February 1963 - Returns to Baghdad when the Baath Party seizes power in a coup. Nine months later Baathists are overthrown and he is caught and jailed. Elected deputy secretary-general of the party while in prison.

July 1968 - Saddam helps plot the coup that puts the Baath Party back in power, deposing President Abdul-Rahman Aref. He is now the party’s no.2 after General Ahmed Hassan al-Bakr.


March 1975 - As vice-president of the Revolutionary Command Council (RCC), he signs an agreement with the Shah of Persia to ends support for an Iraqi Kurdish revolt, causing its collapse.

July 16, 1979 - Takes power after President Ahmed Hassan al -Bakr steps aside. He assumes the posts of prime minister, president of the RCC and supreme commander of the armed forces. Accuses hundreds of top politicians of the Baath party of betrayal and has them executed. During his 30 years of power, his name will feature in mosques, airports, neighbourhoods and cities. In schools, songs extolling him will be taught. His statues will be placed at the entrance of every village and his photo put up in every public office and private home.


September 22, 1980 – Self-styled leader of the Arab world, he launches war on the Iran of the Islamic Revolution. It will last eight years, claiming 200,000 lives and leaving hundreds of thousands injured.

March 16, 1988 - Iraqi forces launch chemical attack on Kurdish town of Halabja, killing about 5,000 people.

August 20, 1988 - A ceasefire is officially declared in the Iran-Iraq war. The campaign against Kurds continues. The war has emptied state coffers and leaves a debt of more than 70 billion dollars owed to other Arab states. Saddam starts thinking about how he can increase oil income.

August 2, 1990 - Launches invasion of and annexes Kuwait, accusing it of keeping oil prices down. The UN Security Council decides to impose sanctions on Iraq, which remain in force even after Saddam is thrown out of Kuwait, leading to the collapse of the economy and internal power struggles.

January 17, 1991 – The United States and other countries commence air attacks on Iraq and occupied Kuwait. The “Gulf War” ends on 28 February with the eviction of Iraqi forces from Kuwait. The bombardments devastate the infrastructure of the country and massacre frontline Iraqi troops (it is estimated that 150,000 were killed in a few weeks). While retreating, the soldiers set fire to oil wells causing an ecological disaster. Encouraged by the defeat of the army, Shiites revolt in southern Iraq. But western powers do not intervene and Saddam suppresses the uprising. Then he attacks the Kurd rebels in the north, forcing millions of people to flee to the freezing mountains. Western forces intervene to protect the fugitives through air controls that prevent the soldiers’ advance.

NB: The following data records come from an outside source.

DFT results

At the PET-MAD, harmonic, on a structure that the potential relaxed and DFT didn't level, zinc scandium niobium nitride (ZnScNb2N5) [No. 8] shows a minimum optical mode frequency at Γ from a machine-learning force field (MLFF, imaginary modes negative) of -71 cm^-1, a MLIP highest zone-center phonon frequency without the non-analytical correction of 799 cm^-1, a minimum phonon frequency over cell-doubling q-points with a machine-learned interatomic potential (negative values denote imaginary frequencies) of -73 cm^-1, a most negative phonon frequency (MLIP, 0 if no imaginary modes) of -73 cm^-1 and a MLIP maximum phonon frequency of 826 cm^-1.

At the PET-OMat, harmonic, on a structure that the potential relaxed and DFT didn't level, BaCo4Pt2 intermetallic [No. 147] shows a minimum optical mode frequency at Γ from a machine-learning force field (MLFF, imaginary modes negative) of 9 cm^-1, a MLIP highest zone-center phonon frequency without the non-analytical correction of 263 cm^-1, a minimum phonon frequency over cell-doubling q-points with a machine-learned interatomic potential (negative values denote imaginary frequencies) of 6 cm^-1, a most negative phonon frequency (MLIP, 0 if no imaginary modes) of 0 cm^-1, a MLIP maximum phonon frequency of 263 cm^-1 and an average phonon frequency from a machine-learning interatomic potential of 149 cm^-1.

According to PET-MAD, harmonic, on a structure that the potential relaxed and DFT didn't, Ti2(CN2)N2 [No. 71] has a minimum optical mode frequency at Γ from a machine-learning force field (MLFF, imaginary modes negative) of 178 cm^-1, a MLIP highest zone-center phonon frequency without the non-analytical correction of 2072 cm^-1, a minimum phonon frequency over cell-doubling q-points with a machine-learned interatomic potential (negative values denote imaginary frequencies) of 17 cm^-1, a most negative phonon frequency (MLIP, 0 if no imaginary modes) of 0 cm^-1, a MLIP maximum phonon frequency of 2232 cm^-1 and an average phonon frequency from a machine-learning interatomic potential of 520 cm^-1.

According to PET-MAD, harmonic, on a structure that the potential relaxed and DFT didn't, Ta2SiO7 [No. 5] has a minimum optical mode frequency at Γ from a machine-learning force field (MLFF, imaginary modes negative) of 21 cm^-1, a MLIP highest zone-center phonon frequency without the non-analytical correction of 1194 cm^-1, a minimum phonon frequency over cell-doubling q-points with a machine-learned interatomic potential (negative values denote imaginary frequencies) of 9 cm^-1, a most negative phonon frequency (MLIP, 0 if no imaginary modes) of 0 cm^-1, a MLIP maximum phonon frequency of 1194 cm^-1 and an average phonon frequency from a machine-learning interatomic potential of 420 cm^-1.

At the PET-MAD, harmonic, on a structure that the potential relaxed and DFT didn't level, barium copper oxide (Ba4CuO4) [No. 129] shows a minimum optical mode frequency at Γ from a machine-learning force field (MLFF, imaginary modes negative) of 9 cm^-1, a MLIP highest zone-center phonon frequency without the non-analytical correction of 500 cm^-1, a minimum phonon frequency over cell-doubling q-points with a machine-learned interatomic potential (negative values denote imaginary frequencies) of -13 cm^-1, a most negative phonon frequency (MLIP, 0 if no imaginary modes) of -13 cm^-1 and a MLIP maximum phonon frequency of 500 cm^-1.

At the PET-MAD, harmonic, on a structure that the potential relaxed and DFT didn't level, thallium molybdenum oxide (Tl2MoO6) [No. 15] shows a minimum optical mode frequency at Γ from a machine-learning force field (MLFF, imaginary modes negative) of -3 cm^-1, a MLIP highest zone-center phonon frequency without the non-analytical correction of 879 cm^-1, a minimum phonon frequency over cell-doubling q-points with a machine-learned interatomic potential (negative values denote imaginary frequencies) of 13 cm^-1 and a MLIP maximum phonon frequency of 885 cm^-1.

According to PET-MAD, harmonic, on a structure that the potential relaxed and DFT didn't, ScGa2N3 [Imm2] has a minimum optical mode frequency at Γ from a machine-learning force field (MLFF, imaginary modes negative) of 66 cm^-1, a MLIP highest zone-center phonon frequency without the non-analytical correction of 755 cm^-1, a minimum phonon frequency over cell-doubling q-points with a machine-learned interatomic potential (negative values denote imaginary frequencies) of 38 cm^-1, a most negative phonon frequency (MLIP, 0 if no imaginary modes) of 0 cm^-1, a MLIP maximum phonon frequency of 761 cm^-1 and an average phonon frequency from a machine-learning interatomic potential of 399 cm^-1.

According to PET-OMat, harmonic, on a structure that the potential relaxed and DFT didn't, HoTi2Al intermetallic [No. 65] has a minimum optical mode frequency at Γ from a machine-learning force field (MLFF, imaginary modes negative) of 14 cm^-1, a MLIP highest zone-center phonon frequency without the non-analytical correction of 377 cm^-1, a minimum phonon frequency over cell-doubling q-points with a machine-learned interatomic potential (negative values denote imaginary frequencies) of -49 cm^-1, a most negative phonon frequency (MLIP, 0 if no imaginary modes) of -49 cm^-1 and a MLIP maximum phonon frequency of 377 cm^-1.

August 1995 – The husbands of his two younger daughters leave and go into exile. Six months later they accept an amnesty and return to Iraq. Within days, their wives divorce them and both are killed in a shootout.


October 15, 1995 - Saddam wins a presidential referendum and is elected unopposed with more than 99% of the vote.

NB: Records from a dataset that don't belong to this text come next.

CaPd2GeSi in I4mm
functional: PBEsol+DMFT
largest lasting moment of a d shell in the paramagnet: 0.015 μB
largest instantaneous moment of a d shell: 0.712 μB
mass enhancement of the quasiparticles: 1.011

InCrFBrCl in Pmmm, SL with (m, n) = (1, 1)
functional: DFT-r2SCAN
density: 4.484 g/cm³
mean distance to the nearest neighbour: 2.506 Å
lattice constant a: 3.960 Å
lattice constant b: 5.184 Å
lattice constant c: 5.434 Å
mean distance from Br to its 2 nearest neighbours: 2.717 Å

YNi2SiGe in P4/nmm, SL with (m, n) = (1, 1)
functional: MACE-MPA-0 (machine-learned potential)
volume: 15.5 Å³ per atom

Mg2TiNb2In in Amm2, SL with (m, n) = (1, 1)
functional: v2-sregTM
calculated band gap: 0.00 eV

Zr3Ti3CN2 in P31m, 1 + 1 superlattice
functional: DFT-HSE06
density of states within about 0.4 eV of the Fermi level: 0.463 states/eV per atom
spin polarisation near the Fermi level: 3.73 %
largest spin moment on one atom: 0.230 μB

TiCrMn in I4mm
functional: PET-OMat-S (machine-learned potential)
volume: 12.7 Å³ per atom

Ni2ZnHgGa2 in Pmmm, SL with (m, n) = (1, 1)
functional: DFT-r2SCAN
reflectance at 589 nm: 38.30 %
refractive index at 589 nm: 2.335
extinction coefficient at 589 nm: 2.004
refractive index at 193 nm: 1.010
extinction coefficient at 193 nm: 1.997

Ti2MgZnGa2 in P-6m2, SL with (m, n) = (1, 1)
functional: SOGGA
calculated band gap: 0.00 eV

Ti2Pd3Pt3 in R-3m, 1 + 1 superlattice
functional: MS-B86bl
remark: doubtful: it includes the strain energy of another functional's geometry
energy of formation: -0.85 eV per atom

TaTiNbMo3 in P2/c, SL with (m, n) = (2, 2)
functional: DFT-r2SCAN
density of states within about 0.4 eV of the Fermi level: 0.946 states/eV per atom

ordered Zr1.5Ti1.5Sn in P-6m2, SL with (m, n) = (1, 1)
functional: DFT-r2SCAN
density: 6.720 g/cm³
mean distance to the nearest neighbour: 3.040 Å
lattice constant a: 6.130 Å
lattice constant c: 4.971 Å
mean distance from Ti to its 12 nearest neighbours: 3.057 Å
mean distance from Zr to its 12 nearest neighbours: 3.060 Å

Ba4SeSTe2 in Pmm2
functional: DFT-PBEsol
volume: 37.7 Å³ per atom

2000 – Newly elected US president George W. Bush steps up pressure against Saddam. Washington calls more and more persistently for “regime change”. After the attack of 11 September 2001, Iraq will be included among the “States scoundrel”.


October 15, 2002 – New presidential election: official results show Saddam wins 100% of votes.

November 2002 – UN inspectors return to Iraq to search for banned weapons. The country destroys some missiles and says it has neutralised anthrax reserves. Inspector Hans Blix concludes that Iraq has collaborated and that there is no evidence of new armament programmes but he fails to convince the United States and Great Britain.

December 7, 2002 - Saddam apologises for invasion of Kuwait but blames the country’s government. Kuwait rejects the apology.

February 2003 - In first interview in more than a decade, Saddam denies Baghdad has any banned weapons or links to al Qaeda.

March 20, 2003 – The forces of the United States and other countries launch war against Iraq.

April 9, 2003 – US forces take Baghdad and put an end to Saddam's three-decade rule. The dictator disappears.